Well to me at least, this is the difference. If you go into The Gauntlet with your Surak, Mirror Picard, Mirror Phlox, Caretaker, and a tribble, you won't win every match up (obviously, because even players with great crew are still subject to rule #2! ) but you have a chance. When I screw up and start ranking too high and run into a wall of these crew, my internal dialogue isn't "OK, if I pick this crew here I may be able to steal a win," it is "OK, which of my remaining crew am I going to sacrifice to get onto the next match up."
And in the context of everything that has been said that isn't even that big of a deal, because losing isn't the end of the world. It is after all a merit farm. If anything, while cynical yes, the underlying theme of this thread is for people in the intermediate ranks to NOT give up hope. After all, how would I know these rules AND care enough to write about them if I weren't doing The Gauntlet a handful of times every single day?
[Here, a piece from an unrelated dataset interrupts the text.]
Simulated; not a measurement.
{"formula": "C4H6CuO6", "space_group": "P2_1/c", "property": "electric field gradients and quadrupole couplings", "method": {"name": "r²SCAN+rVV10", "program": "dft", "known_error": "In our tests on 74 crystals, none a known magnet or with a U, 83 quadrupole couplings lay typically 10% from the measured ones, but small ones can be far off, and in four salts with nearly degenerate d orbitals Fe's Mössbauer splittings were mostly 1.6 to 3 times too large."}, "notes": ["The gradients are for atoms at rest. Vzz is the tensor's principal value of largest size. A coupling is the size of eQVzz/h, for the isotope's tabulated quadrupole moment Q (Stone, IAEA, INDC(NDS)-0833, 2021). A site's number counts its element's sites in the structure's order.", "The gradients are those of the magnetic state, whose order, uneven filling of the orbitals or slight distortion can give a site a gradient or an asymmetry that the structure's symmetry forbids. Where it makes a site's atoms differ, the largest is given. An NQR line leaves out the hyperfine field of that order, which would split it.", "Our tests had no ²H. Where water or a CH₃, NH₃ or NH₄ group turns, a measured coupling is an average, and can be far smaller.", "The remaining notes are on the crystal's structure and ground state.", "r²SCAN binds monovalent Cu in oxides too weakly against divalent Cu and the metal, by about 0.1 eV for each Cu atom in our test against measurement. So it makes Cu₂O unstable against CuO and Cu, though the real one is stable.", "Without a U, the gap in r²SCAN+rVV10 of a compound with moments on an open d shell can be several times too narrow.", "r²SCAN+rVV10 can choose the wrong magnetic order, or give one to a crystal that really has none."], "caution": "Some of these results are doubtful; see the notes after them.", "structure": {"cell": {"a": 5.1, "b": 6.603, "c": 9.568, "beta": 112.81}, "sites": [["Cu", "2a", 0, 0, 0], ["H", "4e", 0.199, -0.0087, 0.4196], ["H", "4e", 0.3284, 0.195, 0.3418], ["H", "4e", 0.459, 0.1964, 0.0821], ["C", "4e", 0.1172, 0.7059, 0.2085], ["C", "4e", 0.184, 0.1543, 0.3971], ["O", "4e", 0.2265, 0.6181, 0.3338], ["O", "4e", 0.2483, 0.66, 0.6651], ["O", "4e", 0.2512, 0.2366, 0.0357]], "relaxed_in": "r²SCAN+rVV10", "starting_structure": "a measured one from the Crystallography Open Database"}, "values": {"sites": {"Cu": {"Vzz_1e21_V_per_m2": -15.0, "asymmetry": 0.35, "Vzz_axis": "at 89° to its shortest bond (to O)", "isotope": "63Cu", "quadrupole_coupling_size_MHz": 79.6, "highest_NQR_line_MHz": 40.6}, "H1": {"Vzz_1e21_V_per_m2": 2.65, "asymmetry": 0.08, "isotope": "2H", "quadrupole_coupling_size_MHz": 0.183, "highest_NQR_line_MHz": 0.141}, "H2": {"Vzz_1e21_V_per_m2": 2.57, "asymmetry": 0.09, "isotope": "2H", "quadrupole_coupling_size_MHz": 0.178, "highest_NQR_line_MHz": 0.137}, "H3": {"Vzz_1e21_V_per_m2": 2.25, "asymmetry": 0.18, "isotope": "2H", "quadrupole_coupling_size_MHz": 0.155, "highest_NQR_line_MHz": 0.124}, "C1": {"Vzz_1e21_V_per_m2": 3.95, "asymmetry": 0.42}, "C2": {"Vzz_1e21_V_per_m2": 4.17, "asymmetry": 0.24}, "O1": {"Vzz_1e21_V_per_m2": -10.9, "asymmetry": 0.74, "isotope": "17O", "quadrupole_coupling_size_MHz": 6.76, "highest_NQR_line_MHz": 1.86}, "O2": {"Vzz_1e21_V_per_m2": 9.76, "asymmetry": 1.0, "isotope": "17O", "quadrupole_coupling_size_MHz": 6.04, "highest_NQR_line_MHz": 1.6}, "O3": {"Vzz_1e21_V_per_m2": -14.4, "asymmetry": 0.99, "isotope": "17O", "quadrupole_coupling_size_MHz": 8.88, "highest_NQR_line_MHz": 2.35}}}, "ground_state": {"method": "r²SCAN+rVV10", "program": "dft", "energy_above_hull_meV_per_atom": 152, "magnetic_order": "ferromagnetic", "kind_of_order_is_decided_in_this_method": false}, "notes_on_the_results": {"notes": ["By Löwdin's projections, Cu's d orbitals hold 9.26 electrons, and dxy + dx²−y² − (dxz + dyz)/2 − dz² is −0.64, with z along the axis of Vzz. These counts move charge from anions to cations, so they compare only between sites with like neighbours, and to about 0.03 electron. A positive imbalance makes Vzz more positive, but uneven p orbitals, which aren't counted, often outweigh it.", "Where the asymmetry is near 1, Vzz's sign and axis say little.", "The remaining notes are on the crystal's structure and ground state.", "Its volume ends 10% smaller and its cell's b ends 10% shorter than in the measured structure from which it began. The calculation leaves out thermal and zero-point expansion.", "The magnetic order is undecided, since the lowest states are too close to rank with confidence.", "The gap depends on the order: in r²SCAN+rVV10 and on the same k-points, another state, with opposed spins and no net moment, has a gap that is 0.06 eV wider."]}, "run_times": {"this_property": ["r²SCAN+rVV10 single point with electric field gradients (34 atoms, 160 k-points, spin-polarised): 45 s on 16 vCPUs (AMD EPYC).", "r²SCAN+rVV10 single point (34 atoms, 160 k-points, spin-polarised): 53 s on 16 vCPUs (AMD EPYC).", "Together these used 26 vCPU-minutes."]}}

I just know there are people out there in the same position I find myself in and I want to just make these rules plain as day so they can read them, understand that it is not just them, and that it is worth still doing The Gauntlet, even though "victory" is impossible.
The Mega Event recurring legend is even at 1/5 fully equipped a frequent Gauntlet inclusion to win thru to some rewards.
Not advocating an exodus from fleets in pursuit of higher starbase bonuses, the camaderie in fleets of that ilk (Im in such a one) is amazing when we succeed in adding more rungs and see nodes fall that prior resisted becoming 3 stars.